Introduces a modular exporter pattern supporting DOCX and Markdown formats by implementing Exporter interfaces and restructuring application logic. Enhances CI to install UPX for binary compression, excluding recent macOS binaries due to compatibility issues. Enables CGO when building binaries for all platforms, addressing potential cross-platform compatibility concerns.
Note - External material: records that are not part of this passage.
Simulation summary

PBEsol predicts that rhombohedral lithium aluminum tin oxide (LiAlSn2O6) (R3) has an elastic modulus C33 of 234.0 GPa, an elastic modulus C44 of 86.46 GPa, an isotropic Poisson ratio (VRH) of 0.238, a polycrystalline longitudinal sound velocity of 6.741 km s⁻¹, a polycrystalline shear wave velocity of 3.953 km s⁻¹ and a θ_D from elastic constants of 593.8 K.
HSE06+D3(BJ) gives orthorhombic TaZrSi2Te2 (Imma) an atomic volume of 20 Å3/atom.
HSE06 gives Sc2RuPt (P4/mmm) (+2% biaxial strain in the (100) plane) (remark: doubtful) an electronic density of states near the Fermi level (within about 0.2 eV) of 0.180 states/eV per atom and a Fermi-surface average of v_F of 6.801 10⁵ m/s.
r2SCAN predicts that tetragonal titanium niobium carbide (TiNbC) (I41md) (at the lattice parameters of TiVC) has a mean nearest-neighbor separation of 2.042 angstrom and an average distance from the Nb site to its 3 nearest neighbors of 2.134 angstrom.
SevenNet-0 (machine-learned potential) predicts that Fe3Cu4Ga (P4/mmm) has a bulk modulus of 154 GPa.
PBEsol+D3(BJ) predicts that monoclinic LaNaSeS (C2/m) has an enthalpy of formation of -1.9 eV per atom.
LDA predicts that orthorhombic strontium indium copper sulfide (SrInCuS3) (Cmcm) (remark: without LO-TO splitting) has a highest optical phonon frequency at Γ of 290 cm⁻¹.
AK13 predicts that orthorhombic ordered AlAs0.5Sb0.5 (Pmn21) has a directional harmonic mean hole mass ⟨1/m_h*⟩⁻¹ of 0.332 m0.
HISS+SOC gives tetragonal magnesium tin antimonide (Mg4SnSb) (P4/mmm) an atomic volume of 26 Å3/atom.
N12 gives tetragonal V-In compound V2In (I4/mmm) (-2% equibiaxial strain in (001)) a lowest zone-center optical phonon frequency (negative if imaginary) of 153.9 cm⁻¹.
WC predicts that Sc4Zr2Pd5Pt (C2/m) has an electronic density of states near the Fermi level (within about 0.4 eV) of 0.610 states/eV per atom.
PBEsol predicts that monoclinic lanthanum pyrosilicate (C2/m) has an atomic volume of 15 Å3/atom. Experiment gives La2Si2O7 (P-1) a volume of 13.17 Å³/atom (diffraction).
vdW-DF3-opt2 predicts that Ca2AuP (Fm-3m) has a directional harmonic mean hole mass ⟨1/m_h*⟩⁻¹ of 0.091 m0, a polycrystalline shear modulus in the Voigt-Reuss-Hill approximation of 34.37 GPa, a Hill-averaged Young's modulus of 86.56 GPa, an elastic modulus C11 of 132.6 GPa and an elastic modulus C12 of 23.60 GPa.
PBEsol gives Rb2Mg2AsSb (P4mm) a lowest zone-center optical phonon frequency (negative if imaginary) of 64.18 cm⁻¹.
HSE06+D3(BJ) predicts that monoclinic ordered Zr0.75Ti0.25Se0.5Te1.5 (P2/m) (+1% equibiaxial strain in (001)) has a theoretical E_gap of 0.0 eV.
vdW-DF-cx predicts that VZn3 (P63/mmc) (remark: doubtful: it includes the strain energy of another functional's geometry) has an energy relative to the Pm-3m phase of 84.23 meV/atom.
LDA predicts that rhombohedral TaS2H (R3m) has a directional harmonic mean hole mass ⟨1/m_h*⟩⁻¹ of 0.875 m0, a polycrystalline shear modulus in the Voigt-Reuss-Hill approximation of 40.83 GPa, a Hill-averaged Young's modulus of 100.3 GPa, an elastic modulus C11 of 259.9 GPa and an elastic modulus C12 of 77.50 GPa.
HSE06 predicts that MgCN2 (P63/mmc) (+1.5% shear strain between [1-100] and [11-20]) has a theoretical direct band gap of 5.316 eV.
PBEsol predicts that rhombohedral ordered In0.6Al0.4P0.8Sb0.2 (R3m) (ε_biax = +4.5% in the (0001) plane, all other strains zero) has a theoretical E_gap of 0.0 eV.
PBEsol gives monoclinic rubidium thallium indium oxide (Rb2TlInO4) (P2/m) a lowest zone-center optical phonon frequency (negative if imaginary) of 72.59 cm⁻¹, an ε_∞ (isotropic average) of 4.672 and a n_∞ (orientational average) of 2.162.
PBEsol predicts that InGa3P2Sb2 (C2) has a directional harmonic mean hole mass ⟨1/m_h*⟩⁻¹ of 0.086 m0, a polycrystalline shear modulus in the Voigt-Reuss-Hill approximation of 35.92 GPa, a Hill-averaged Young's modulus of 90.44 GPa, an isotropic Poisson ratio (VRH) of 0.259 and an estimated Vickers hardness (empirical correlation) of 5.424 GPa.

Bumps version to 0.1.1.
2026-03-03 04:21:26 +01:00 · 2025-05-25 13:01:58 +02:00
parent 48cad7144f
commit 9de7222ec3
15 changed files with 1096 additions and 600 deletions
--- a/internal/exporters/docx.go
+++ b/internal/exporters/docx.go
@@ -0,0 +1,196 @@
+// Package exporters provides implementations of the Exporter interface
+// for converting Articulate Rise courses into various file formats.
+package exporters
+
+import (
+	"fmt"
+	"strings"
+
+	"github.com/kjanat/articulate-parser/internal/interfaces"
+	"github.com/kjanat/articulate-parser/internal/models"
+	"github.com/kjanat/articulate-parser/internal/services"
+	"github.com/unidoc/unioffice/document"
+)
+
+// DocxExporter implements the Exporter interface for DOCX format.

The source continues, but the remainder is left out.